Service clubs disbands, but leaves a legacy
You know times are changing when service clubs disband. A few years ago, the Women of Today - the group that evolved from the Mrs. Jaycees - disbanded and now the Park Rapids Jaycees. Tracing the history to 1962 when the local chapter was founded...
You know times are changing when service clubs disband.
A few years ago, the Women of Today - the group that evolved from the Mrs. Jaycees - disbanded and now the Park Rapids Jaycees.
Tracing the history to 1962 when the local chapter was founded as the Park Rapids Junior Chamber of Commerce, we saw names of those who helped make our community great. The purposes of the Jaycees were given as community improvement and personal development of members (men only, ages 21-35).
The Park Rapids chapter wasted no time starting traditions that continued for decades. In 1963, the Jaycees honored the first Distinguished Service Award (DSA) winner - the late Bill Dorsey, who also was a charter member of the organization. The Community Awards Banquet, when the DSA winner was announced, is still a fall event with diverse organizations honoring residents whose efforts deserve recognition.
The Jaycees started many community service projects: they filled sandboxes, took telephone calls to Santa, picked up Christmas trees and sponsored the 4th of July fireworks.
Back in the day when the city owned the municipal liquor store and bar on 3rd Street (where A Better Place is now), the area upstairs was the meeting spot for many community events. The Jaycees had a smelt fry there in the spring. The smelt fry was so popular that if you weren't in line early, you might end up eating a hamburger somewhere else.
The grandest legacy the Jaycees left to the community was the Logging Days celebration. It started in 1963 as a one-day event and expanded into four days of entertainment.
At least as far back as the 1970s and 1980s, Logging Days seemed as big an event as the 4th of July is in Park Rapids now. Tourists booked the same week in July every year so they could take in the activities. They lined Main Avenue for a parade and packed the city beach (now Red Bridge Park) on the river for the lumberjack show.

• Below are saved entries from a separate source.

{"compound": "triclinic Mg4Sc6Ti12Zn5O42", "space_group": "P-1, #2", "method": "ML-r2SCAN shifted to the HSE06 gap", "optical absorption coefficient for vertical transitions at a wavelength of 589 nm [per μm]": 0.0}
{"compound": "Ac2Y3Ga5Ag10S20", "space_group": "Pcca", "method": "ML-r2SCAN shifted to the HSE06 gap + SOC", "optical absorption coefficient for vertical transitions at a wavelength of 589 nm [per μm]": 0.2}
{"compound": "K3LiCe2Se6", "space_group": "C2/m", "method": "ML-r2SCAN+rVV10 shifted to the HSE06 gap", "optical absorption coefficient for vertical transitions at a wavelength of 589 nm [per μm]": 0.8}
{"compound": "hexagonal InGa2N3", "space_group": "P6_1, #169", "method": "ML-r2SCAN shifted to the HSE06 gap", "optical absorption coefficient for vertical transitions at a wavelength of 589 nm [per μm]": 0.9}
{"compound": "orthorhombic Mg3TeS2", "space_group": "Fdd2, #43", "method": "ML-r2SCAN+rVV10 shifted to the HSE06 gap", "optical absorption coefficient for vertical transitions at a wavelength of 589 nm [per μm]": 0.0}
{"compound": "tetragonal Sr3Zn2Cu3P8O28", "space_group": "I-4m2, #119", "method": "ML-r2SCAN shifted to the HSE06 gap", "optical absorption coefficient for vertical transitions at a wavelength of 589 nm [per μm]": 0.0}
{"compound": "tetragonal TlOF", "space_group": "P4_12_12, #92", "method": "ML-r2SCAN shifted to the HSE06 gap", "optical absorption coefficient for vertical transitions at a wavelength of 589 nm [per μm]": 2.0}
{"compound": "monoclinic SrMn2TiGe2O10", "space_group": "P2_1/m, #11", "method": "ML-r2SCAN+U shifted to the HSE06 gap", "optical absorption coefficient for vertical transitions at a wavelength of 589 nm [per μm]": 0.0}
{"compound": "trigonal Na2PuF6", "space_group": "P-31m, #162", "method": "ML-r2SCAN shifted to the HSE06 gap", "optical absorption coefficient for vertical transitions at a wavelength of 589 nm [per μm]": 0.0}
{"compound": "KCu2CrF8", "space_group": "P-1", "method": "ML-r2SCAN+U+rVV10 shifted to the HSE06 gap", "optical absorption coefficient for vertical transitions at a wavelength of 589 nm [per μm]": 0.0}
{"compound": "monoclinic Ca2GaCoCu2Ir2O10", "space_group": "Cm, #8", "method": "ML-r2SCAN+U shifted to the HSE06 gap", "optical absorption coefficient for vertical transitions at a wavelength of 589 nm [per μm]": 14.3}
{"compound": "tetragonal Dy2O2Te", "space_group": "I4/mmm, #139", "method": "ML-r2SCAN shifted to the HSE06 gap", "optical absorption coefficient for vertical transitions at a wavelength of 589 nm [per μm]": 0.0}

Neural-network predictions for known or invented materials (not simulated directly)

We ran ML-r2SCAN meta-GGA on neutral Va_W in WInO3 [C2/m] (W-rich) and found that its E_form is 2.96 eV.
We ran ML-r²SCAN with HSE06's shift on amorphous Si72Y22Ge6 oxide (remark: a learned potential made the glass; this method failed a lab check) and found that its estimated Tauc band gap is 6.36 eV.
We ran ML-r2SCAN meta-GGA on Au6AgGa3Ba12 [P4mm] and found that its shear modulus is 11.8 GPa.
We ran ML-r2SCAN meta-GGA on Al5Ni3S [R-3m] and found that its estimated band gap is 0.00 eV.
We ran ML-r²SCAN+rVV10 on Pb4PoS3 [Pm-3m] and found that its static relative permittivity is 185.
We ran ML-r²SCAN+rVV10 with HSE06 band edges on NaCl(100) (Fm-3m) deposited on BeSe(100) (F-43m) and found that its ΔEv (NaCl relative to BeSe) is -3.65 eV.
We ran ML-r²SCAN+U on WAlSr2O6 [P21/c] and found that its shear modulus is 88 GPa.
When monolayer MoSe2 on Ca2N is calculated with ML-r²SCAN+rVV10, the unrelaxed W_sep is 1.55 J/m^2.
We ran ML-r²SCAN with hybrid band edges on a GaN channel with an a-Ba0.7Y0.3Se1.15 dielectric (remark: a learned potential made the glass; this method failed a lab check) and found that its ΔEc (Ba0.7Y0.3Se1.15 relative to GaN) is 1.03 eV.
When the ZrCa2O4 (111) surface [Pbam] is calculated with ML-r2SCAN meta-GGA, the ionization potential is 4.98 eV.
We ran ML-r²SCAN+rVV10 on a neutral Br vacancy in Cs9Li3As2Br6 [R-3m] (Br-rich) and found that its E_form is 4.42 eV.
When CrIn2Rb3Se6 [C2/m] is calculated with ML-r²SCAN+rVV10, the mh is 1.39 mₑ.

# Approximate values from a learned model for real and hypothetical materials (not simulated directly)

According to ML-r2SCAN+rVV10, P63/mmc WSe2(0001) on Fm-3m Cu(111), fit 2 (remark: this method failed a lab check) has an ideal work of separation of 0.93 J m-2. According to ML-r2SCAN+rVV10, Aem2 Bi2TeO5(100) on Pmc21 AlInN2(100) [wurtzite (11-20)] (remark: this method failed a lab check) has an ideal work of separation of 1.52 J m-2. At the ML-r2SCAN+rVV10 level, P3221 SiO2(01-11) on R-3m Ca2PI(10-14) (remark: this method failed a lab check) shows an ideal work of separation of 1.44 J m-2. At the ML-r2SCAN+rVV10 level, P212121 KAs(001) on Pm-3m HoHg(100) (remark: this method failed a lab check) shows an ideal work of separation of 1.03 J m-2. According to ML-r2SCAN+rVV10, Fm-3m K2SnCl6(110) on Fm-3m NiSi2(110) (remark: this method failed a lab check) has an ideal work of separation of 0.41 J m-2. According to ML-r2SCAN+rVV10, P-31c Ti6O(10-10) on Ia-3 In2O3(100) (remark: this method failed a lab check) has an ideal work of separation of 4.63 J m-2. According to ML-r2SCAN+rVV10, P63/mmc LaSeF(10-10) on P-6m2 WC(11-20) (remark: this method failed a lab check) has an ideal work of separation of 1.30 J m-2. According to ML-r2SCAN+rVV10, the HfSiS (001) (P4/nmm)/GdNbO4 (110) (C2/c) interface, coincidence cell 3 (remark: this method failed a lab check) has an ideal work of separation of 0.52 J m-2. At the ML-r2SCAN+rVV10 level, the TiSi2 (001) (Fddd)/RuB2 (110) (Pmmn) interface (remark: this method failed a lab check) shows an ideal work of separation of 3.55 J m-2. According to ML-r2SCAN+rVV10, the KCl (100) (Fm-3m)/CrSb (10-10) (P63/mmc) interface (remark: this method failed a lab check) has an ideal work of separation of 0.21 J m-2. At the ML-r2SCAN+rVV10 level, the TiN (100) (Fm-3m)/RhF3 (0001) (R-3c) interface (remark: this method failed a lab check) shows an ideal work of separation of 3.30 J m-2. According to ML-r2SCAN+rVV10, Pnma Ru2Si(001) on I-42d CuGaS2(101) (remark: this method failed a lab check) has an ideal work of separation of 1.77 J m-2.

# Values estimated by a neural network

We ran ML-HSE06 on the (110) surface of CsRbSn2Cl6 [C2/c] (from the bulk band edges) and found that its ionization energy is 6.19 eV.
We ran ML-r2SCAN+rVV10 on the (110) surface of NaCrSnSe4 [Pm] (from the bulk band edges) and found that its ionization energy is 5.50 eV.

Formula; Space group; Method; Result
Mn4Pd2PtCd; Imm2; ML-DFT (r2SCAN); magnetic moment 0.00 μB per atom
BaAg3Au2; C2/m; ML-DFT (r2SCAN); states at Fermi level with spin-orbit coupling 0.30 per eV per atom
Pd3MgHf4O12; Im-3; ML-r2SCAN+U shifted to the HSE06 gap; onset of direct absorption at 10 per μm 3.4 eV
Ge2VRu5B2; P4/mbm; ML-DFT (r2SCAN); volume 12 Å³ per atom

Estimates, from a fitted model

compound | ML-estimated static dielectric constant
Fe3Ag3S8 = 13.7
Cd2Si = 22.8
KSn2As3O12 = 8.1
KEuO2 = 12.5
Na4Ga2S5 = 9.2
SrZr2CaO6 = 33.3
Ag14P2(N2O)3 = 14.2
CaGeV4H2O14 = 10.0
Nd2GdGa2AsO10 = 15.8
Mg0.31Co0.69SiO3 = 7.8
CdInSiO4(OH) = 9.4
Nb2Ba3CdO9 (space group No. 164) = 57
Sr2S7O14 = 6.8
Ba6Gd3Ta3Fe2O21 = 34.0
Al0.9In0.1N = 9.7
Ni6PtO8 (space group No. 225) = 10.4
CsSc(SeS3)2 = 9.1
Sr4Bi2O7 = 21.8
RuBr5 = 6.1
Ca3NiSb2O9 = 13.7
V2W2O9 = 20.7
Sr4Ta3Sb2N3O10 = 51
Zr0.34Ti0.66PbO3 = 268
HgGe2S2N2 = 12.4
Pr2P3Li5O10 = 9.7
SrLi2Sb2O7 = 14.1
B8O17Rb5Sb = 5.9
RbEuGe2O6 = 9.5
YIn2N3 = 15.7
Ni0.99Bi0.01O (space group Fm-3m) = 12.4
CrZnO4 = 8.8
Hg3I4O (space group P213) = 11.7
Estimates, from a fitted model

# ML-estimated work function [eV]; ML-estimated Debye characteristic temperature [K]
CsFe1.5Ca0.5S3: 4.4 220
ZnHgO2: 5.4 210
Ce2CoNi10Sn2: 4.0 330
Zr0.9Ti0.1C0.967: 4.0 710
CsGd0.95Lu0.05Te4: 3.2 160
Cr7S8: 5.0 310
K3In3Si7Se20: 4.8 190
CsCa0.98Tm0.02Br0.64I2.36: 3.9 120
Bi1.97Ce0.03Se3: 5.5 180
GeSb2Se4: 5.3 200
AlSi2: 4.7 510
BaLi2S2: 3.7 350
ZrS1.42Se0.58: 5.3 250
TlSiTe: 4.5 150
Ni0.62Ca0.38B6 (Pm-3m, cubic): 4.3 1000
Ba0.97La0.03: 2.5 110
VGa2: 4.5 410
Pr0.98Dy0.02B5.87: 3.1 680
CsYb3Zn6As2Pd2: 2.8 210
Si0.95Ge0.05C: 5.2 1100
Dy4Sn3Pt9: 4.0 230
K0.25Na0.75: 2.5 140
CsFe2Bi2: 2.1 150
ReBr2: 4.8 140
CoPbSe2: 4.8 180
CoLa: 2.8 180
Mg15Hg9Pd: 3.8 210
MoAl2: 4.5 530
Co2S: 4.8 420
Ir5Si (P-3m1): 5.3 320
Gd0.2Tb0.8: 3.1 170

The Jaycees hosted a band feed with marching bands coming from as far as Fertile and Virginia, MN to participate in the parade.
In the early days, there also was a queen pageant, kiddie parade and unforgettable fire department water fights on Main.
The event was not only good for the local economy but set an example of cooperation and collaboration. The Mrs. Jaycees, Eagles, Legion, Rotary and Lions clubs and others all shared in the celebration.
We salute the legacy of this great organization and cherish the memories of an earlier chapter in the history of our community.
We also take heart, knowing the spirit of community service is not gone, but reincarnated in a new organization. The Park Rapids Rotaract Club with 30-some members, age 30 and younger, has already stepped up, playing a big part in this year's 4th of July parade and participating in other community service projects.